Specifying Document Types for Web Source

Access the Document Types page by selecting PeopleTools, Search Framework, Search Designer Activity Guide, Search Definition and selecting a Source Type of Web Source. Then click the Document Types tab.

Use the Document Types page to specify the document types of the documents to be crawled. Document types are expressed as MIME types.

Image: Web Source — Document Types page

This example illustrates the fields and controls on the Web Source — Document Types page. You can find definitions for the fields and controls later on this page.

Web Source - Document Types page

Document Types to Crawl

Field or Control

Definition

Include default types

Crawl only on the default document types, as defined by the search engine.

The search engine default document types for crawling are:

  • PDF

  • HTML

  • TXT (plain text)

  • Microsoft Word

  • Microsoft Excel

  • Microsoft PowerPoint

Note: When you select this option, notice that you cannot add or remove items from the Document Type grid.

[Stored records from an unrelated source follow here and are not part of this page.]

With ωB97M-V/SMD//B3LYP-D4 with no outer waters, we obtain for the [Ba(NO3)(H2O)8]⁺ cation in water (distorted capped square antiprismatic, singlet, ligand bound by 1 O; ligand, in any protonation state: nitrate) a Wiberg bond order from Ba to the ligand's O of 0.05 and a highest Wiberg bond order from Ba to water of 0.04.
HfSnS4 (Imma), (110) surface, 7.8 Å film | r2SCAN meta-GGA | ionization potential: 6.42 eV
orthorhombic ordered GeS₀.₅Se₀.₅ (Pmc2₁), freestanding sheet, 3 ML | rVV10 (remark: doubtful) | ionization potential: 4.68 eV; vs experimental value: GeS0.5Se0.5 (alloy, Pnma): ionisation energy = 5.6 eV (XPS)
monoclinic Sn₃S₅Se (Cm), freestanding sheet, 2 ML | DFT-LDA (remark: doubtful) | ionization potential: 6.27 eV
monoclinic ordered MoTe₁.₅S₀.₅ (Cm), freestanding sheet, 2 ML | rev-vdW-DF2 (remark: doubtful) | ionization potential: 4.55 eV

Computed values

formula, space group, system, method, remark, surface energy [J/m²], experiment
bismuth antimonide (BiSb), R3m, "(11-20)-oriented surface, 8.9 Å slab", PET-OMAD-S (machine-learned potential), -, 0.37, -
BaAg2Ga, R-3m, "(11-20) surface, 9.1 Å film", GGA-PBEsol, -, 0.75, -
wurtzite mercuric sulfide (10-10), -, 14.7 Å slab, GGA-PBE, -, 0.15, -
LuYO3 (11-20), P3m1, 7.2 Å slab, BLYP, doubtful: it includes the strain energy of another functional's geometry, 1.26, -
CrTi3ZrN5, I4mm, "(110) surface, 6.4 Å film", r²SCAN, doubtful: it includes the strain energy of another functional's geometry, 1.25, -
Al, Fm-3m, "(110) surface, 17.0 Å film", GGA-PBEsol, -, 1.20, "Al (fcc, Fm-3m): mean surface energy 1.169 J/m² (polycrystal, ultrasonic measurement)"
MgZr2TiBi2 (100), Immm, 8.3 Å slab, LDA, doubtful: it includes the strain energy of another functional's geometry, 1.25, -
TaNbP2 (100), Imm2, 8.3 Å slab, PET-OMat-S (machine-learned potential), -, 2.60, -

DFT results

We ran DFT-HSE06 on the (110) surface plane of Fe3Co3Pt2Ni2 [P4mm, No. 99] (film thickness 5.9 Å) and found that its net spin moment is 1.77 μB/atom. When a (100) film of MnNi4Ge (about 11 Å thick, orientation given in the ordered crystal's axes, with gold in place of the outermost nickel) is calculated with DFT-r2SCAN, the net spin moment is 0.75 μB/atom. We ran DFT-r2SCAN on Na2CuF4 [P2_1/c, No. 14] and found that its net spin moment is 0.14 μB/atom. We ran DFT-HSE06 on the (010) surface plane of Sc2V2O7 [C2/m, No. 12] (film thickness 13.3 Å) and found that its net spin moment is 0.18 μB/atom. When Fe6Co [R-3, No. 148] is calculated with DFT-r2SCAN, the net spin moment is 2.45 μB/atom. We ran PBEsol+SOC on Li3CeSb2 [P-3m1, No. 164] and found that its net spin moment is 0.15 μB/atom. In experiments on Fe0.625Ni0.375 (alloy), the saturation moment per atom is 1.914 μB (2 K, mean moment, mainly fcc). When Ni3Fe5 [Cmmm, No. 65] is calculated with DFT-PBEsol, the net spin moment is 1.74 μB/atom. When Zr2CrN3 [Immm, No. 71] is calculated with DFT-HSE06, the net spin moment is 0.47 μB/atom. When the (11-20) surface plane of ZnMoF6 [R-3, No. 148] (film thickness 5.2 Å) is calculated with DFT-r2SCAN, the net spin moment is 0.25 μB/atom. We ran HISS on Hf2ZrCrN4 [Pmmm] and found that its net spin moment is 0.38 μB/atom. We ran r2SCAN+rVV10 on a sheet of VOCl (vanadium(III) oxychloride) [Pmmn, No. 59] (1 layer thick) and found that its net spin moment is 0.67 μB/atom. We ran DFT-PBEsol on the (11-20) surface plane of CeAgGe [P6_3mc, No. 186] (film thickness 6.7 Å) and found that its net spin moment is 0.27 μB/atom.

Note: Exclusion rules take precedence. For example, if you enter *.doc in the Exclusion Rules edit box, none of the Microsoft Word documents will be processed.

Include all types

Crawl all document types supported by the search engine.

To see this list of supported document types, expressed as MIME types, select either the Add these types or Exclude these types radio button and click the lookup button for the Document Type column.

Note: When you select this option, notice that you cannot add or remove items from the Document Type grid.

Add document types

In addition to the mandatory document types, which are HTML and TXT files, the system also crawls any document type added to the Document Type grid.

Exclude document types

Excludes specific document types added to the Document Type grid.

Assume the majority of the document types supported by the search engine crawler apply to your configuration, except for a small number of document types. In this case you can specifically include those document types in the Document Type grid. When the search engine crawls the file location, the search engine crawls all document types on the supported MIME list, except for those document types included in the Document Type grid.

URL Boundary Rules

Field or Control

Definition

Inclusion Rules

Specify an inclusion rule that a URL must contain. For example:

www.*.example.com

In this case, the search engine crawls all content within www.*.example.com.

Exclusion Rules

Specify an exclusion rule that a URL can't contain. For example:

www.*.uk.example.com

In this case, the search engine does not crawl anything within www.*.uk.example.com.

URL boundary rules limit the crawling scope. When you add boundary rules, the crawler is restricted to URLs that match only the rules you specify. Inclusion and Exclusion rules can be formed to filter documents with patterns of begins with, ends with, contains or regular expressions. Rules with regular expression should start with the character R.

Rule

Description

Begins With: http://www.uk.example.com*

In this case, the search engine considers URLs starting with www.uk.example.com.

Ends With: *.xml

In this case, the search engine considers URLs ending with .xml.

Contains: *contacts*

In this case, the search engine considers URLs containing string contacts.

Regular Expression: R^http://www.example.com/code.*./verson[1-9].html$

In this case, the search engine considers URLs from example.com with sites starting with string code, and has versions numbered from 1 to 9 and ends as .html.

When working with these rules, keep in mind:

  • Exclusion rules always override inclusion rules.

  • Multiple inclusion and exclusion rules can be separated by a space or in a new line.

  • Use an asterisk to represent a wildcard.

  • Inclusion and exclusion rules are case-insensitive.